GRUB_CMDLINE_LINUX=""
GRUB_DISABLE_RECOVERY="true"
GRUB_ENABLE_BLSCFG=true

I remember there have been many more options like rd.lvm.lv or rd.luks.uuid which luckily still are in /boot/efi/EFI/fedora/grub.cfg but I can't find them anywhere else.

I think things might have changed since the upgrade to F30 or F31. Also I noticed that GRUB_ENABLE_BLSCFG=true might mean that things are done different now. I read that I shouldn't use grub2-mkconfig any more but grubby to change kernelopts. But I fear to loose all my kernelopts which I think are important.
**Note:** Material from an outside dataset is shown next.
and Tl_d at 400 eV": 138.8, "Br_GW and Tl_sv_GW at 900 eV": 129.3}, "error_in_%": {"Br and Tl at 400 eV": -32.7, "Br and Tl_d at 400 eV": -11.2, "Br_GW and Tl_sv_GW at 900 eV": -17.3}}, {"distance_Å": 1.2, "all_electrons_eV": 101.1, "VASP_eV": {"Br and Tl at 400 eV": 83.96, "Br and Tl_d at 400 eV": 97.49, "Br_GW and Tl_sv_GW at 900 eV": 88.71}, "error_in_%": {"Br and Tl at 400 eV": -17.0, "Br and Tl_d at 400 eV": -3.6, "Br_GW and Tl_sv_GW at 900 eV": -12.3}}, {"distance_Å": 1.3, "all_electrons_eV": 66.15, "VASP_eV": {"Br and Tl at 400 eV": 65.71, "Br and Tl_d at 400 eV": 66.79, "Br_GW and Tl_sv_GW at 900 eV": 60.98}, "error_in_%": {"Br and Tl at 400 eV": -0.7, "Br and Tl_d at 400 eV": 1.0, "Br_GW and Tl_sv_GW at 900 eV": -7.8}}, {"distance_Å": 1.4, "all_electrons_eV": 43.33, "VASP_eV": {"Br and Tl at 400 eV": 49.63, "Br and Tl_d at 400 eV": 44.45, "Br_GW and Tl_sv_GW at 900 eV": 41.51}, "error_in_%": {"Br and Tl at 400 eV": 14.5, "Br and Tl_d at 400 eV": 2.6, "Br_GW and Tl_sv_GW at 900 eV": -4.2}}, {"distance_Å": 1.5, "all_electrons_eV": 28.11, "VASP_eV": {"Br and Tl at 400 eV": 35.7, "Br and Tl_d at 400 eV": 28.79, "Br_GW and Tl_sv_GW at 900 eV": 27.65}, "error_in_%": {"Br and Tl at 400 eV": 27.0, "Br and Tl_d at 400 eV": 2.4, "Br_GW and Tl_sv_GW at 900 eV": -1.6}}, {"distance_Å": 1.6, "all_electrons_eV": 17.8, "VASP_eV": {"Br and Tl at 400 eV": 24.34, "Br and Tl_d at 400 eV": 18.11, "Br_GW and Tl_sv_GW at 900 eV": 17.77}, "error_in_%": {"Br and Tl at 400 eV": 36.7, "Br and Tl_d at 400 eV": 1.7, "Br_GW and Tl_sv_GW at 900 eV": -0.2}}, {"distance_Å": 1.8, "all_electrons_eV": 5.939, "VASP_eV": {"Br and Tl at 400 eV": 9.322, "Br and Tl_d at 400 eV": 5.999, "Br_GW and Tl_sv_GW at 900 eV": 5.96}, "error_in_%": {"Br and Tl at 400 eV": 57.0, "Br and Tl_d at 400 eV": 1.0, "Br_GW and Tl_sv_GW at 900 eV": 0.3}}, {"distance_Å": 2.0, "all_electrons_eV": 0.372, "VASP_eV": {"Br and Tl at 400 eV": 1.824, "Br and Tl_d at 400 eV": 0.391, "Br_GW and Tl_sv_GW at 900 eV": 0.361}}, {"distance_Å": 2.2, "all_electrons_eV": -2.171, "VASP_eV": {"Br and Tl at 400 eV": -1.615, "Br and Tl_d at 400 eV": -2.168, "Br_GW and Tl_sv_GW at 900 eV": -2.188}}, {"distance_Å": 2.4, "all_electrons_eV": -3.222, "VASP_eV": {"Br and Tl at 400 eV": -3.052, "Br and Tl_d at 400 eV": -3.226, "Br_GW and Tl_sv_GW at 900 eV": -3.242}}]}, "run_times": ["a free atom's levels in PySCF, in r²SCAN and then Hartree–Fock, to choose its frozen core, 2 runs (1 atoms): 5 to 9 s each on 16 vCPUs (AMD EPYC).", "all-electron runs of a free atom in PySCF: a search of its configurations in r²SCAN, and then LDA, PBE0, ωB97M-V, Hartree–Fock, MP2 and CCSD(T), 2 runs (1 atoms): 47 to 54 s each on 16 vCPUs (AMD EPYC).", "all-electron runs of the pair at each distance in PySCF: a search of its configurations in r²SCAN, and then LDA, PBE0, ωB97M-V, Hartree–Fock, MP2 and CCSD(T) (2 atoms): 5,988 s on 32 vCPUs (Intel Xeon).", "a search of the pair's configurations, in all-electron Hartree–Fock in PySCF (2 atoms): 782 s on 32 vCPUs (AMD EPYC).", "all-electron r²SCAN single points without spin in PySCF, of the pair and its atoms (2 atoms): 234 s on 16 vCPUs (AMD EPYC)."]}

So what is the correct way to handle this?

1 Answers1

4

I believe the recommended approach is to use grubby:

grubby --update-kernel=ALL --args="mem_sleep_default=deep"
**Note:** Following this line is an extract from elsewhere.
0.8564], ["Ti", 0.4568, 0.1464, 0.9408], ["O", 0.025, 0.0212, 0.956], ["O", 0.4735, 0.9546, 0.6463], ["O", 0.8675, 0.182, 0.9594], ["O", 0.5041, 0.2297, 0.7915], ["Ti", 0.6108, 0.9677, 0.8652], ["Ca", 0.3972, 0.6462, 0.8698], ["Ti", 0.1185, 0.6712, 0.673], ["O", 0.2836, 0.0195, 0.9147], ["O", 0.1129, 0.8492, 0.8471], ["O", 0.6233, 0.598, 0.9057], ["Ca", 0.335, 0.4897, 0.6756], ["O", 0.4671, 0.3147, 0.9192], ["Ca", 0.0062, 0.8545, 0.742], ["O", 0.6631, 0.8618, 0.9609], ["Ti", 0.231, 0.1707, 0.6666], ["O", 0.3267, 0.6671, 0.6488], ["O", 0.103, 0.8093, 0.9607], ["Ti", 0.7918, 0.0301, 0.6785], ["Ti", 0.9663, 0.016, 0.8038], ["O", 0.0372, 0.1138, 0.7676], ["O", 0.4971, 0.7371, 0.7437], ["O", 0.2683, 0.4034, 0.7848], ["Ti", 0.3527, 0.8043, 0.7394], ["O", 0.1753, 0.388, 0.71], ["O", 0.0337, 0.5381, 0.6471], ["Ti", 0.3167, 0.8914, 0.8435], ["O", 0.3198, 0.129, 0.9638], ["O", 0.0195, 0.2246, 0.9077], ["Ca", 0.7845, 0.2673, 0.9212], ["O", 0.255, 0.7173, 0.826], ["O", 0.7744, 0.1018, 0.8506], ["Ti", 0.0766, 0.2893, 0.777], ["O", 0.0319, 0.9768, 0.8943], ["O", 0.9956, 0.7546, 0.913], ["O", 0.5158, 0.0038, 0.8278], ["O", 0.9916, 0.7226, 0.6932], ["O", 0.8369, 0.7171, 0.6439], ["O", 0.6203, 0.286, 0.9597], ["O", 0.3939, 0.3102, 0.6868], ["Ti", 0.0028, 0.8779, 0.669], ["O", 0.4936, 0.9743, 0.758], ["O", 0.7949, 0.3786, 0.822], ["O", 0.4082, 0.8619, 0.8729]]}, "structure_after_r2scan": {"lattice_angstrom": [[9.567, 5.524, 0.0], [-9.567, 5.524, 0.0], [0.0, 0.0, 46.251]], "sites_fractional": [["Ga", 0.0034, 0.5042, 0.6075], ["Ga", 0.1664, 0.8348, 0.6075], ["Ga", 0.0055, 0.0032, 0.6042], ["Ga", 0.1712, 0.33, 0.6086], ["Ga", 0.3322, 0.6694, 0.6093], ["Ga", 0.3347, 0.1653, 0.6041], ["Ga", 0.5058, 0.5032, 0.6074], ["Ga", 0.6639, 0.836, 0.605], ["Ga", 0.4978, 0.9986, 0.6076], ["Ga", 0.6652, 0.3353, 0.6081], ["Ga", 0.836, 0.6728, 0.6059], ["Ga", 0.834, 0.1657, 0.6083], ["N", 0.1689, 0.6695, 0.5932], ["N", 0.3331, 0.997, 0.5924], ["N", 0.1705, 0.1701, 0.591], ["N", 0.3358, 0.503, 0.5952], ["N", 0.4964, 0.8326, 0.5924], ["N", 0.5012, 0.3363, 0.5926], ["N", 0.6675, 0.6697, 0.5922], ["N", 0.8348, 0.0008, 0.5929], ["N", 0.6669, 0.1679, 0.5946], ["N", 0.8345, 0.5021, 0.5941], ["N", 0.0033, 0.8349, 0.5917], ["N", 0.0032, 0.3345, 0.5952], ["Ga", 0.1676, 0.6676, 0.551], ["Ga", 0.3331, 0.9986, 0.5504], ["Ga", 0.1674, 0.1679, 0.5497], ["Ga", 0.3337, 0.5008, 0.5518], ["Ga", 0.4985, 0.8328, 0.5506], ["Ga", 0.5006, 0.3344, 0.5505], ["Ga", 0.6666, 0.6669, 0.5503], ["Ga", 0.8334, 0.0002, 0.5505], ["Ga", 0.6664, 0.1667, 0.5515], ["Ga", 0.8335, 0.5002, 0.5512], ["Ga", 0.0009, 0.8333, 0.5501], ["Ga", 0.0008, 0.3335, 0.5517], ["N", 0.0, 0.5, 0.5366], ["N", 0.1667, 0.8333, 0.5366], ["N", 0.0, 0.0, 0.5366], ["N", 0.1667, 0.3333, 0.5366], ["N", 0.3333, 0.6667, 0.5366], ["N", 0.3333, 0.1667, 0.5366], ["N", 0.5, 0.5, 0.5366], ["N", 0.6667, 0.8333, 0.5366], ["N", 0.5, 0.0, 0.5366], ["N", 0.6667, 0.3333, 0.5366], ["N", 0.8333, 0.6667, 0.5366], ["N", 0.8333, 0.1667, 0.5366], ["Ga", 0.0, 0.5, 0.4943], ["Ga", 0.1667, 0.8333, 0.4943], ["Ga", 0.0, 0.0, 0.4943], ["Ga", 0.1667, 0.3333, 0.4943], ["Ga", 0.3333, 0.6667, 0.4943], ["Ga", 0.3333, 0.1667, 0.4943], ["Ga", 0.5, 0.5, 0.4943], ["Ga", 0.6667, 0.8333, 0.4943], ["Ga", 0.5, 0.0, 0.4943], ["Ga", 0.6667, 0.3333, 0.4943], ["Ga", 0.8333, 0.6667, 0.4943], ["Ga", 0.8333, 0.1667, 0.4943], ["N", 0.1667, 0.6667, 0.4805], ["N", 0.3333, 1.0, 0.4805], ["N", 0.1667, 0.1667, 0.4805], ["N", 0.3333, 0.5, 0.4805], ["N", 0.5, 0.8333, 0.4805], ["N", 0.5, 0.3333, 0.4805], ["N", 0.6667, 0.6667, 0.4805], ["N", 0.8333, 1.0, 0.4805], ["N", 0.6667, 0.1667, 0.4805], ["N", 0.8333, 0.5, 0.4805], ["N", 0.0, 0.8333, 0.4805], ["N", 1.0, 0.3333, 0.4805], ["Ga", 0.1667, 0.6667, 0.4382], ["Ga", 0.3333, 1.0, 0.4382], ["Ga", 0.1667, 0.1667, 0.4382], ["Ga", 0.3333, 0.5, 0.4382], ["Ga", 0.5, 0.8333, 0.4382], ["Ga", 0.5, 0.3333, 0.4382], ["Ga", 0.6667, 0.6667, 0.4382], ["Ga", 0.8333, 1.0, 0.4382], ["Ga", 0.6667, 0.1667, 0.4382], ["Ga", 0.8333, 0.5, 0.4382], ["Ga", 0.0, 0.8333, 0.4382], ["Ga", 1.0, 0.3333, 0.4382], ["N", 0.0, 0.5, 0.4243], ["N", 0.1667, 0.8333, 0.4243], ["N", 0.0, 0.0, 0.4243], ["N", 0.1667, 0.3333, 0.4243], ["N", 0.3333, 0.6667, 0.4243], ["N", 0.3333, 0.1667, 0.4243], ["N", 0.5, 0.5, 0.4243], ["N", 0.6667, 0.8333, 0.4243], ["N", 0.5, 0.0, 0.4243], ["N", 0.6667, 0.3333, 0.4243], ["N", 0.8333, 0.6667, 0.4243], ["N", 0.8333, 0.1667, 0.4243], ["Ga", 0.0, 0.5, 0.382], ["Ga", 0.1667, 0.8333, 0.382], ["Ga", 0.0, 0.0, 0.382], ["Ga", 0.1667, 0.3333, 0.382], ["Ga", 0.3333, 0.6667, 0.382], ["Ga", 0.3333, 0.1667, 0.382], ["Ga", 0.5, 0.5, 0.382], ["Ga", 0.6667, 0.8333, 0.382], ["Ga", 0.5, 0.0, 0.382], ["Ga", 0.6667, 0.3333, 0.382], ["Ga", 0.8333, 0.6667, 0.382], ["Ga", 0.8333, 0.1667, 0.382], ["N", 0.1667, 0.6667, 0.3682], ["N", 0.3333, 1.0, 0.3682], ["N", 0.1667, 0.1667, 0.3682], ["N", 0.3333, 0.5, 0.3682], ["N", 0.5, 0.8333, 0.3682], ["N", 0.5, 0.3333, 0.3682], ["N", 0.6667, 0.6667, 0.3682], ["N", 0.8333, 1.0, 0.3682], ["N", 0.6667, 0.1667, 0.3682], ["N", 0.8333, 0.5, 0.3682], ["N", 0.0, 0.8333, 0.3682], ["N", 1.0, 0.3333, 0.3682], ["H", 0.3333, 1.0, 0.3461], ["H", 0.1667, 0.1667, 0.3461], ["H", 0.3333, 0.5, 0.3461], ["H", 0.5, 0.8333, 0.3461], ["H", 0.6667, 0.6667, 0.3461], ["H", 0.6667, 0.1667, 0.3461], ["H", 0.8333, 0.5, 0.3461], ["H", 0.0, 0.8333, 0.3461], ["H", 1.0, 0.3333, 0.3461], ["Ga", 0.9978, 0.4999, 0.9978], ["Ga", 0.1619, 0.83, 0.9992], ["Ga", 0.0014, 0.999, 0.9989], ["Ga", 0.1665, 0.3315, 0.9997], ["Ga", 0.3312, 0.664, 0.0005], ["Ga", 0.3284, 0.1612, 0.0001], ["Ga", 0.496, 0.5005, 0.0006], ["Ga", 0.6652, 0.8339, 0.9995], ["Ga", 0.4993, 0.9994, 0.9994], ["Ga", 0.6652, 0.3311, 0.0006], ["Ga", 0.8269, 0.6643, 0.0023], ["Ga", 0.8373, 0.1661, 0.9981], ["N", 0.1636, 0.6647, 0.013], ["N", 0.3311, 0.9948, 0.0136], ["N", 0.1656, 0.1642, 0.0141], ["N", 0.3299, 0.4971, 0.0145], ["N", 0.4986, 0.8338, 0.0136], ["N", 0.4968, 0.3314, 0.0132], ["N", 0.6626, 0.6678, 0.0145], ["N", 0.8347, 0.9994, 0.0129], ["N", 0.6689, 0.1648, 0.013], ["N", 0.8311, 0.4977, 0.0139], ["N", 0.9964, 0.8317, 0.0139], ["N", 0.9997, 0.3351, 0.0127], ["Ga", 0.1658, 0.6662, 0.0555], ["Ga", 0.3331, 0.9988, 0.0558], ["Ga", 0.1665, 0.1664, 0.056], ["Ga", 0.3325, 0.4992, 0.0563], ["Ga", 0.4999, 0.8336, 0.0558], ["Ga", 0.4993, 0.333, 0.0558], ["Ga", 0.6659, 0.6673, 0.0564], ["Ga", 0.8339, 0.0002, 0.0554], ["Ga", 0.6675, 0.1661, 0.0556], ["Ga", 0.8336, 0.4993, 0.0561], ["Ga", 0.0, 0.834, 0.056], ["Ga", 0.9999, 0.3339, 0.0553], ["N", 0.0, 0.5, 0.07], ["N", 0.1667, 0.8333, 0.07], ["N", 0.0, 0.0, 0.07], ["N", 0.1667, 0.3333, 0.07], ["N", 0.3333, 0.6667, 0.07], ["N", 0.3333, 0.1667, 0.07], ["N", 0.5, 0.5, 0.07], ["N", 0.6667, 0.8333, 0.07], ["N", 0.5, 0.0, 0.07], ["N", 0.6667, 0.3333, 0.07], ["N", 0.8333, 0.6667, 0.07], ["N", 0.8333, 0.1667, 0.07], ["Ga", 0.0, 0.5, 0.1123], ["Ga", 0.1667, 0.8333, 0.1123], ["Ga", 0.0, 0.0, 0.1123], ["Ga", 0.1667, 0.3333, 0.1123], ["Ga", 0.3333, 0.6667, 0.1123], ["Ga", 0.3333, 0.1667, 0.1123], ["Ga", 0.5, 0.5, 0.1123], ["Ga", 0.6667, 0.8333, 0.1123], ["Ga", 0.5, 0.0, 0.1123], ["Ga", 0.6667, 0.3333, 0.1123], ["Ga", 0.8333, 0.6667, 0.1123], ["Ga", 0.8333, 0.1667, 0.1123], ["N", 0.1667, 0.6667, 0.1261], ["N", 0.3333, 1.0, 0.1261], ["N", 0.1667, 0.1667, 0.1261], ["N", 0.3333, 0.5, 0.1261], ["N", 0.5, 0.8333, 0.1261], ["N", 0.5, 0.3333, 0.1261], ["N", 0.6667, 0.6667, 0.1261], ["N", 0.8333, 1.0, 0.1261], ["N", 0.6667, 0.1667, 0.1261], ["N", 0.8333, 0.5, 0.1261], ["N", 0.0, 0.8333, 0.1261], ["N", 1.0, 0.3333, 0.1261], ["Ga", 0.1667, 0.6667, 0.1685], ["Ga", 0.3333, 1.0, 0.1685], ["Ga", 0.1667, 0.1667, 0.1685], ["Ga", 0.3333, 0.5, 0.1685], ["Ga", 0.5, 0.8333, 0.1685], ["Ga", 0.5, 0.3333,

will add the given argument to the kernel command line, and

grubby --update-kernel=ALL --remove-args=mem_sleep_default

will remove it.

grubby minimises the changes made, and when updating kernel parameters, the above will preserve the other parameters (based on those used to boot the currently-running kernel).

/etc/default/grub isn’t necessarily the reference file for boot parameters; AFAICT on EFI systems you should look at /boot/efi/EFI/fedora/grubenv (or rather, /boot/grub2/grubenv).

See the GRUB 2 wiki page on the Fedora wiki for some complementary information.